Manuel Arroyave edited this page Apr 13, 2020 · 1 revision

The FEB has a direct connection with 4 subsystems: Cold Electronics, DAQ, Slow control, and the cryostat interface.

COLD ELECTRONICS CONNECTION:

The cables between DAPHNE and the cryostat interface are twisted paired cables supporting 4 analog channels each, for a total of 10 twisted paired cables for one FEB. As the cables were considered for the simplicity of the layout implementation, and the characteristics in terms of the signal stability.

SLOW CONTROL CONNECTIONS:

Fast Ethernet

The Slow Control Connection consists of a Fast Ethernet Connection driven by the ST microcontroller, by using 2 external devices: 1 Wiznet module and 1 PHY with optical fiber support. The output of the link is an SFP transceiver, allowing optical fiber, RJ45, and a TCP/IP support. This interface should Handle flags in the power requirements of the Board, temperature monitoring using the XADCs on the FPGA and the General Error Handling of the FEB and Cold Electronics. The FEB implements a server where a register matrix is refreshed in the microcontroller and in the FPGA.

Debugging Pins

There is a set of debugging pins to perform an event check in case of differences between the simulation and the hardware results.

DAQ Connection:

SFP x2 - Full Mode x2

Daphne counts on two SFP transceivers for data streaming. These are driven directly by the GTP transceivers in FPGA and are 4.8Gb/s capable in streaming mode. At DUNE final assembly only one of these will be used for data streaming. The use of two digital streaming enables us to perform loop corrections at the development level, and at the calibration rounds.

Timing Recovery CDR

DAQ should provide a system clock of 62.5MHz for triggering and should be connected at the CDR port.

LEMO Input

Nevertheless, DAPHNE is prepared to work with an external clock input source at the LEMO connection.

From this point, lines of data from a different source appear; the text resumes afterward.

DFT results

[r²SCAN] PdNi3Si4 in P2_1/m: shear modulus = 81 GPa, Young's modulus = 211 GPa
[r2SCAN+rVV10] BaY2O2 in I4/mmm, (103) surface: surface energy = 0.72 J/m2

{"compound": "corundum (aluminium oxide)", "system": "O-site vacancy adjacent to a F-for-O substitution, charge -1, atom: Al with 3 O at 1.96 to 2.12 Å and 1 Al at 2.46 Å, 1.2 Å from the defect", "method": "HSE06 ΔSCF on r²SCAN geometries", "remark": "such values missed their lab check, which had only other elements", "binding-energy shift of the Al 2p photoemission peak from its position in the defect-free material [eV]": -2.65}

Simulation summary

| Compound | Symmetry | System | Theory | Vacuum work function [eV] |
|---|---|---|---|---|
| Heusler Co2TiAl | Fm-3m | (110) surface | DFT (r2SCAN) | 4.51 |
| MnNi2In4 | P4/mmm | (101) surface | DFT (r2SCAN) | 4.16 |
| Zr₂Ni₆Cu intermetallic | C2/m | (13-1) surface, no spin | DFT (r2SCAN) | 4.10 |
| Fe2Ni3 | C2/m | (20-1) surface | DFT (r2SCAN) | 3.95 |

This connection will be used during the tests in the absence of a system triggering clock, or with different rates at the streaming output like ICEBERG.

LEMO Output

The LEMO output allows us to sync other modules sharing the clock of the FPGA. It could be the LEMO input clock or one of the inner programmable clocks on the FPGA. A control loop can be run to check the clock integrity of some modules or signals.